As noted by Libby's counsel, that does not jibe well with the assertion made by Mr. Fitzgerald at his press conference that "In fact, Mr. Libby was the first official known to have told a reporter
when he talked to Judith Miller in June of 2003 about Valerie Wilson." (Give Fitzgerald props for qualifying this with "known to", but check (f) in the ERRATA).
This disclosure by Woodward raises many questions, starting with, why is he only coming forward now, and why is the "senior Administration official" only coming forward now [Note - it seems to be an "Administration official" in Woodward's statement].
However - the goal of the Libby defense team will be to create reasonable doubt about the scenario being presented by Fitzgerald (see indictment). With Bob Woodward as a potential witness, the defense can have fun with an updated version of the old Watergate question - "What else did Fitzgerald not know, and when did he not know it?"
For starters, Andrea Mitchell of NBC has recently backpedaled from her statement of Oct 3, 2003, when she admitted that, among reporters who were probing the Wilson/Niger story, it was "widely known" that Joe Wilson's wife worked for the CIA.
Based on the Woodward story, we have clear indications that at least one reporter, Woodward, knew about a Wilson and wife connection and kept quiet. Is he the only one?
If Fitzgerald lacks for names, we have some here: In addition to Ms. Mitchell, Martin Peretz, Hugh Sidey, Cliff May, and General Vallely may be worth a chat.
The defense is going to hammer this point - reporters are not interested in giving up their sources, and the best way for reporters to avoid a court fight is to conceal the fact that they have relevant information. If Fitzgerald was waiting around for volunteers, that wasn't going to get it done.
Fitzgerald blew it - he had White House phone logs, he had sign in sheets, he had Libby's notes, he had testimony from many, many people, he had two years, and still, somehow, he did not include Bob Woodward on his contacts-of-interest list.

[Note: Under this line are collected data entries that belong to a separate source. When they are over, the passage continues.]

lithium neodymium antimonide (Li$_3$NdSb$_2$) [P-3m1, trigonal], n-type carriers; HSE; thermopower S with 1e+18 carriers/cm³ at 600 K -23 uV/K; thermopower S with 1e+19 carriers/cm³ at 600 K -92 uV/K; thermopower S with 1e+20 carriers/cm³ at 600 K -166 uV/K; thermopower S with 1e+21 carriers/cm³ at 600 K -69 uV/K
terbium arsenide (TbAs) [Fm-3m, cubic]; r2SCAN + SOC (remark: The undoped crystal's own electrons and holes change the coefficient by 10 μV/K or more up to 10²⁰ per cm³ at 300 K, up to 10²¹ at 600 K and up to 10²¹ at 900 K, and the second set's often at heavier doping and lower temperature too. Those values, of which some even have their sign reversed, hang on the overlap, and on giving electrons and holes the same relaxation time. r2SCAN can close a real gap. In the DFT code and without spin-orbit coupling, HSE06 gives these bands no gap); 300 K intrinsic carrier concentration 3.2e+20 per cm³; 600 K intrinsic carrier concentration 3.3e+20 per cm³; 900 K intrinsic carrier concentration 3.6e+20 per cm³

First-principles data

When AlN is calculated with DFT-PBE, the mean electronic relative permittivity is 4.522, the long-wavelength refractive index (mean over directions) is 2.127 and the birefringence (extraordinary less ordinary index) is 0.051. Measurements on it find an electronic permittivity of 4.6 and a refractive index of 2.2 (wurtzite, 300 K).
We ran AM05 on Al4P3As (P-4m2) (remark: without LO-TO splitting) and found that its highest zone-center phonon frequency is 461 cm-1.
{"compound": "La3Mg3PtAu2", "space_group": "P-62m", "method": "r2SCAN", "(ρλ)_max (worst transport axis) [×10⁻¹⁶ Ω m²]": 17.4}
{"compound": "Au2In2Bi", "space_group": "Cmc21", "method": "r2SCAN", "(ρλ)_max (worst transport axis) [×10⁻¹⁶ Ω m²]": 22.9}
{"compound": "Pt7InB2", "space_group": "C222", "method": "r2SCAN", "(ρλ)_max (worst transport axis) [×10⁻¹⁶ Ω m²]": 24.5}
{"compound": "SrRh3", "space_group": "R-3m", "method": "r2SCAN", "(ρλ)_max (worst transport axis) [×10⁻¹⁶ Ω m²]": 31.6}
{"compound": "Sr2Mg3ZnGe4", "space_group": "P-4m2", "method": "r2SCAN", "(ρλ)_max (worst transport axis) [×10⁻¹⁶ Ω m²]": 505}
{"compound": "TaNbP", "space_group": "Pnma", "method": "r2SCAN", "(ρλ)_max (worst transport axis) [×10⁻¹⁶ Ω m²]": 18.6}
{"compound": "Hf2Mo3Al4", "space_group": "Fmmm", "method": "r2SCAN", "(ρλ)_max (worst transport axis) [×10⁻¹⁶ Ω m²]": 19.9}
{"compound": "Er2Pd2Pb", "space_group": "P4/mbm", "method": "r2SCAN", "(ρλ)_max (worst transport axis) [×10⁻¹⁶ Ω m²]": 18.8}
{"compound": "BaAlSi", "space_group": "Pnma", "method": "r2SCAN", "(ρλ)_max (worst transport axis) [×10⁻¹⁶ Ω m²]": 93.5}
{"compound": "Pt2Cu3Zn4", "space_group": "C2/m", "method": "r2SCAN", "(ρλ)_max (worst transport axis) [×10⁻¹⁶ Ω m²]": 14.3}
{"compound": "V12MnGe3", "space_group": "Pmmm", "method": "r2SCAN", "(ρλ)_max (worst transport axis) [×10⁻¹⁶ Ω m²]": 19.9, "transport spin polarization [%]": -28}
{"compound": "Ba5Ga2Al3Ge", "space_group": "P-6m2", "method": "r2SCAN", "(ρλ)_max (worst transport axis) [×10⁻¹⁶ Ω m²]": 88.8}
[r2SCAN] lithium cadmium aluminum phosphide LiCdAlP2 (P-4m2): density = 3.60 g/cm³, cohesive energy = 3.14 eV/atom
[r2SCAN+D4] monoclinic As2Te3: shear modulus = 17 GPa, Young's modulus = 41 GPa
[r2SCAN] lithium manganese palladium sulfide LiMnPd14S16 (Cm): net moment = 0.0 μB per atom
[r2SCAN] nickel aluminum silicide Ni5AlSi (P4/mmm), (001) surface: surface energy = 2.3 J/m²
[r2SCAN+U] Co2O6Te (P42/mnm): shear modulus = 123 GPa, Young's modulus = 316 GPa
[r2SCAN] Rb(As4O6)(BF4) (F-43m): calculated least direct gap = 4.48 eV
[r2SCAN] sodium lead gadolinium telluride NaPb14GdTe24 (P1), (-111) surface (remark: perhaps lowered by a distortion): surface energy = 0.2 J/m²
[r2SCAN+rVV10] Ru2ZnSn (Fm-3m) (remark: the magnetic order is undecided): largest atomic moment = 0.21 μB, magnetisation = 0.08 T, size of the spin polarisation at Fermi level = 37 %, lead of parallel spins over the best other order = 2 meV per magnetic atom
[r2SCAN+rVV10] vanadium oxide V3O5 (Cmcm), (023) surface: work function = 4.3 eV
[r2SCAN] mercury tantalum oxide Hg2Ta2O7 (C2/c): shear modulus = 79 GPa, Young's modulus = 205 GPa
[r2SCAN, harmonic] thallium yttrium oxide TlYO2 (R-3m): lowest optical phonon at Γ (negative if imaginary) by r2SCAN = 26 cm⁻¹, highest phonon at Γ without the LO shift by r2SCAN = 470 cm⁻¹, lowest phonon among the waves that double the cell (negative if imaginary) by r2SCAN = -42 cm⁻¹, most imaginary phonon (negative, or 0 if there is none) by r2SCAN = -42 cm⁻¹, top of the phonon spectrum by r2SCAN = 506 cm⁻¹
[r2SCAN] Cs-Pt compound Cs2Pt3 (R-3m) (remark: the magnetic order is undecided): net moment = 0.0 μB per atom
[r2SCAN] Cu3Ag (P4/nmm): elongation of the equilibrium shape = 1, flatness of the equilibrium shape = 1.34, share of the equilibrium shape on its main form of face = 29 %, mean surface energy of the equilibrium shape = 1.28 J/m², formation energy of a 5 nm particle = 0.191 eV per atom, sphericity of the equilibrium shape = 0.93
[RPBE] Ni-Pt-Sn compound NiPt3Sn4 (P-3m1), (10-10) surface, slab: large: adsorption energy of H by RPBE = -0.22 eV, adsorption energy of S by RPBE = -0.26 eV, adsorption energy of H less that of S by RPBE = 0.04 eV
[r2SCAN] Y-Ni compound Y5Ni2 (C2/c), (11-1) surface, no spin: work function = 3.0 eV
[revTPSS] scandium niobium aluminum carbide Sc2NbAlC2 (P63/mmc), He interstitial defect (remark: in a cell of 36 atoms): binding energy of one added He atom = -1.03 eV, volume that one added He atom takes up = 2.8 Å³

crystal  space group  system  functional  remark  ΔE_sub [eV]
tetragonal GeSi3  P-4m2, #115  In at the Ge position (site 1 of 2), site fraction 1/12  HSE06  doubtful: the cell isn't fully relaxed  1.47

Simulation summary

formula  space group  system  theory  atomic volume [Å³/atom]
Cu$_{4}$Si  I4/m  under uniaxial strain of +2.25% in the [001] direction  HISS  12.0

{"compound": "α-aluminum oxide", "system": "V_O-F_O complex, charge -1, atom: Al with 3 O at 1.96 to 2.12 Å and 1 Al at 2.46 Å, 1.2 Å from the defect", "method": "DFT-r2SCAN", "remark": "leaves out electrons in basins with no nucleus", "ground-state q_Bader(Al) [e]": 2.03, "change in Al Bader charge relative to the perfect crystal [e]": -0.48}
{"compound": "bare, unpassivated (10-10) AlN", "system": "surface Al atom (bonded to 3 N, and to C of the adsorbate; 0.2 Å above the adsorbate-free surface's top heavy atom) beside reacted SiHMe3 (split into C2H7Si (on Al and N) and CH3 (on Al)), θ = 1.08 nm⁻²", "method": "r²SCAN on r²SCAN+rVV10 geometries", "remark": "other products may be lower", "Bader atomic charge q(Al) in the electronic ground state [e]": 2.37, "net Bader charge of the core-ionized aluminum atom, core-hole charge included [e]": 2.57}
{"compound": "bare RuAl(110)", "system": "surface Al atom (bonded to 6 Ru and 4 Al, and to W of the adsorbate; 0.1 Å below the adsorbate-free surface's top heavy atom; one of 2 alike) beside reacted WCl5 (split into Cl3W (on Al and Ru) and 2 × Cl (on Al and Ru)), coverage 1.00 per nm²", "method": "r²SCAN on r²SCAN+rVV10 geometries", "remark": "other products may be lower", "Bader atomic charge q(Al) in the electronic ground state [e]": 1.85, "net Bader charge of the core-ionized aluminum atom, core-hole charge included [e]": 0.39, "CLS_max − CLS_min for Al 2p3/2 over like atoms (initial state) [eV]": 0.08}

{"formula": "CdV₂Cl₆", "sg": "C2/m", "xc": "r2SCAN", "remark": "not the ground state", "largest local spin magnetic moment μ_spin [μB]": 2.622}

crystal; space group; system; functional; remark; result; experiment
Mg2Cd2HgTe5; No. 5; neutral Hg on the Cd site, 30-atom simulation cell; hybrid DFT (HSE06); -; "calculated widest gap near the Fermi level 1.718 eV; calculated gap between filled and empty levels 1.718 eV"; -
In7P3As4; No. 44; -; hybrid DFT (HSE06); -; "calculated widest gap near the Fermi level 0.756 eV; calculated gap between filled and empty levels 0.756 eV"; -
Al2Te3 (dialuminum tritelluride); No. 9; substitutional Hg on the Al site (site 2 of 2), 1-in-24 replacement; hybrid DFT (HSE06); -; "calculated widest gap near the Fermi level 2.097 eV; calculated gap between filled and empty levels 0.000 eV"; undoped Al2Te3 (phase not stated): band gap 2.5 eV
Li2B4O7; I41cd; -; hybrid DFT (HSE06); -; "calculated widest gap near the Fermi level 7.501 eV; calculated gap between filled and empty levels 7.501 eV"; optical gap 7.3 eV (absorption edge)
HfV2O7; Pa-3; -; DD-r²SCANH; -; "calculated widest gap near the Fermi level 5.312 eV; calculated gap between filled and empty levels 5.312 eV"; -
Cu2GaAlTe4; No. 121; substitutional Mn on the Cu site, 1-in-8 replacement; HISS; doubtful: the moment doesn't fit the electron count, so bands are partly filled on this k-mesh; "calculated widest gap near the Fermi level 1.269 eV; calculated gap between filled and empty levels 0.000 eV; net spin moment of the cell 4.75 μB; largest spin moment on one atom 4.636 μB"; Cu2GaAlTe4 (alloy, I-42d): band gap 1.42 eV (nanostructure)
NaMgIrH6; No. 216; substitutional Ca on the Mg site, 1-in-4 replacement; hybrid DFT (HSE06); -; "calculated widest gap near the Fermi level 4.650 eV; calculated gap between filled and empty levels 4.650 eV"; -
Sc2Te3 (scandium sesquitelluride); No. 2; substitutional As on the Te site (site 1 of 6), 1-in-24 replacement; hybrid DFT (HSE06); doubtful: the k-mesh, or the interpolation on it, may be too coarse; calculated widest gap near the Fermi level 0.711 eV; -
wurtz-stannite Ag2CdSiS4; -; substitutional Pt on the Cd site, 1-in-4 replacement; sX-LDA; -; "calculated widest gap near the Fermi level 0.877 eV; calculated gap between filled and empty levels 0.877 eV"; undoped Ag2CdSiS4 (Pmn21): band gap 2.56 eV (powder, diffuse reflectance)
MgCd3Se2Te2; No. 156; neutral Mg-site vacancy (next to 3 Se and 1 Te), 48-atom simulation cell; r²SCAN+D3(BJ)-ATM; doubtful: the moment doesn't fit the electron count, so bands are partly filled on this k-mesh; "calculated widest gap near the Fermi level 0.783 eV; calculated gap between filled and empty levels 0.000 eV"; -
Ba2GeTe2F2; No. 115; neutral Te on the Ge site, 28-atom simulation cell; CAM-B3LYP+SOC; -; "calculated widest gap near the Fermi level 3.025 eV; calculated gap between filled and empty levels 3.025 eV"; -
ordered Sn0.25Ge0.375Si0.375; No. 38; neutral Ge on the Sn site, 32-atom simulation cell; hybrid DFT (HSE06); -; "calculated widest gap near the Fermi level 0.480 eV; calculated gap between filled and empty levels 0.480 eV"; -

{"compound": "Ho4TiO4Se4", "space_group": "C2/m, no. 12", "method": "DFT (r2SCAN)", "formation energy [eV per atom]": -3.0}
{"compound": "Fe2Rh9Ir intermetallic", "space_group": "P4/mmm, no. 123", "method": "DFT (r2SCAN)", "remark": "metallic, and in good metals electrons carry most of the heat", "bulk over shear modulus": 1.86, "longitudinal sound speed [km/s]": 5.99, "transverse sound speed [km/s]": 3.35, "mean sound speed [km/s]": 3.73, "Debye temperature [K]": 465, "minimum lattice thermal conductivity [W/(m K)]": 1.2}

We ran optB88-vdW on a neutral Te interstitial in MoS2Te2W (#164) (supercell of 48 atoms) and found that its calculated gap between filled and empty levels is 0.000 eV. We ran mBJ on Ga2TeS5 (P1) (remark: doubtful) and found that its hole mass (harmonic mean over directions) is 2.039 m_e. We ran EAM (force field) on CoFePd4Pt3 (#8) and found that its shear modulus (Hill average) is 67.88 GPa, its Young's modulus (Hill average) is 186.1 GPa, its highest zone-centre vibration of the computed cell is 231.5 cm⁻¹, its energy of mixing from FePd4Pt4 and FePd4Co4 in the C2/m structure is -14.21 meV/atom, its Poisson's ratio (Hill average) is 0.370 and its longitudinal speed of sound in a polycrystal is 4.713 km/s. We ran MGGAC on the (100) surface plane of γ-As2Rh2Sr (4.0 Å thin film) and found that its work function is 4.71 eV. We ran HISS on La3MoO6 (#148) (remark: not the ground state) and found that its calculated widest gap near the Fermi level is 3.400 eV, its calculated gap between filled and empty levels is 3.400 eV and its largest spin moment on one atom is 2.099 μB. When a (001) film of MgIn8 (about 10 Å thick) is calculated with r²SCAN (remark: doubtful), the density of states within about 0.2 eV of the Fermi level is 0.361 states/eV per atom. When GeNi3 (#139) is calculated with r²SCAN, the volume is 11.0 Å³ per atom. We ran HSE06 on the (110) surface plane of Ir2Rh (#123) (7.6 Å thin film) and found that its density of states within about 0.2 eV of the Fermi level is 1.244 states/eV per atom. We ran r²SCAN on Hf incorporated on the vanadium sublattice in MoSiV2 (#131) (1 of 16 replaced) (remark: doubtful: the average over energy may be far from the value at the Fermi level itself, and can even change the other way) and found that its density of states within about 0.4 eV of the Fermi level is 0.777 states/eV per atom. We ran r²SCAN on BiO3Sr (#146) (remark: doubtful) and found that its hole mass (harmonic mean over directions) is 7.008 m_e. When RaF2 (Fm-3m) is calculated with HISS, the bulk modulus is 56 GPa. We ran PET-OMat-S (machine-learned potential) on Ge3La2Pt2Si (#38) and found that its volume is 21.1 Å³ per atom.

As to the specifics of the Libby indictment, a bold prosecutor might press ahead - arguably, Libby's statement that he believed he was hearing about Plame for the first time when he spoke to Russert is still false, and arguably, Libby's assertions that he sourced his knowledge to other reporters when he spoke to Miller and Cooper are also false.
But it will take a mighty straight-faced jury to focus exclusively on that if the defense can bring in a parade of reporters that may have, directly or indirectly, put the Wilson and wife story in Libby's ear.
And in the court of public opinion, a Bush pardon in Jan 2009 becomes a lot less politically charged if earnest Reps (and John McCain!) are convinced that the prosecution was deeply flawed.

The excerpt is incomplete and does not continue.